In other cases, analyzing our initial model to understand how it works is better than sending it to production for continuous retraining. The successes and failings of the model indicate which features actually have an impact on the system versus those environmental variables which do not.
Some features represent the behavior of a smaller system that we need to better study. Features are sometimes aggregations of multiple data points and can obscure the fact that we have baked in assumptions about the subsystem which produces that feature. We can also mix independent, unrelated subsystems’ behavior data into the same feature. Our model needs better engineered features, new features, and often new architectures to improve based on what we find.
On the other side of the model, the prediction, we have an equally large set of failure cases to explore. Predictions can be a house price. It can be a buy or do not buy decision. It can be time to machine failure. All of these seem like solid predictions, but they hide a complex set of subclasses for each top class.
Buying is a result of a decision chain, a string of decisions leading to a behavior. The problem is framed by a binary behavior when the reality is many different decision chains lead to buying or not buying.

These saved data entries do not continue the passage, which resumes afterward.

Q: What does DFT (PBEsol) give for Al2GaIn3N6 in P3m1 (+2.4% biaxial (0001) strain at constant perpendicular cell length)?
A: The energy relative to the unstrained cell is 16.32 meV/atom and the mean in-plane stress, positive in tension is 7.925 GPa.

Task: estimate the B1WC result for N2TiZn in P3m1.
Answer: calculated smallest direct gap 2.515 eV

Q: What does DFT (r2SCAN) give for Ge4Si5Sn in Imm2?
A: The density is 4.072 g/cm³, the mean distance to the nearest neighbour is 2.419 Å, the lattice constant a is 3.984 Å, the lattice constant b is 19.95 Å, the lattice constant c is 5.640 Å and the mean distance from Ge to its 4 nearest neighbours is 2.414 Å.

Q: What does LDA (VWN) give for S3SeSnTi in Pm?
A: The density of states within about 0.2 eV of the Fermi level is 0.294 states/eV per atom.

Task: estimate the DFT (r2SCAN) result for BaAg2SnTe4 in I222 (remark: without LO-TO splitting).
Answer: highest zone-center phonon 186 cm⁻¹

Task: estimate the SevenNet-l3i5 (machine-learned potential) result for tetragonal As2BaNi2.
Answer: formation energy -0.68 eV per atom

Q: What does hybrid DFT (HSE06) give for Ta4Nb2V in Cmmm?
A: The transverse speed of sound in a polycrystal is 2.199 km/s and the elastic Debye temperature is 283.2 K.

Q: What does r2SCAN+rVV10 give for Sc4Se4TeS in C2/m?
A: The volume is 24.7 Å³ per atom.

Q: What does DFT (PBEsol) give for C3GeMo3Sn in Amm2?
A: The volume is 15.5 Å³ per atom.

Q: What does DFT (r2SCAN) give for Ga3AlAs3Sb in R3m?
A: The electron effective mass is 0.05 electron masses.

Q: What does hybrid DFT (HSE06) give for AuPd2Sn in Fm-3m?
A: The density of states within about 0.2 eV of the Fermi level is 0.302 states/eV per atom and the mean Fermi velocity is 12.15 10⁵ m/s.

Task: estimate the DFT (r2SCAN) result for HfCu3Se3S in R3m.
Answer: formation energy -0.65 eV per atom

Breaking out subclasses can reveal more about the system than the top-level category alone. We usually find new, unobserved classes and that starts the process of detecting and gathering data for them.
All this new understanding of the system we are modeling comes from experimentation. The models that drift provide useful data about the system. We can run experiments where we compare different models and use the resulting data to verify or refute an assumption about the system.
A model is a math equation with variables for each data point and weights attached to each data point. What deep learning does is use several layers of equations aggregated into representations of complex concepts. When we deconstruct a model into these equations and aggregations, we can propose experiments to validate or reject an equation.
Some experiments are unrealistic. Others are possible but cost more than using models that drift in predictable ways and handling drift with retraining. Building models that drift less is a cost benefit analysis and a feasibility study. Often, the work I have outlined results in better uncertainty metrics and retraining automation. The research role in machine learning organizations handles this process.
Twitter’s content recommender curates the tweets each user sees on their timeline. They retrain the model daily because users’ content preferences change so often. It is a competitive advantage to rapidly react and keep users engaged using the most recent view of their preferences.
Twitter’s research is focused on optimizing their model’s retraining time and hardware usage. They run experiments to validate the complex assumptions in their model. However, a model that does not drift would read a user’s mind. There is no feasible experiment to do that yet. I say yet because there are scientific fields working to map stimulus to brain activity to decisions. Sometime in the future, it could be feasible to do this experiment.
That is drift. Data is incomplete. Models are imperfect. Applied causal machine learning is a work in progress. What we have now can be cost prohibitive for most business cases.
However, there is a middle ground. Accuracy metrics and failure analysis provide a picture of model health and performance. Automating tasks like monitoring, retraining, and model selection can reduce the costs associated with models that drift. Researchers can work to better understand the model and validate as much as is feasible.
Drift is a deep rabbit hole, and this is the simplest I could make the concept. The math heavy side of machine learning explains how to evaluate data and models, build experiments, discover and define uncertainty metrics, validate or refute causal features, and measure the impacts of drift.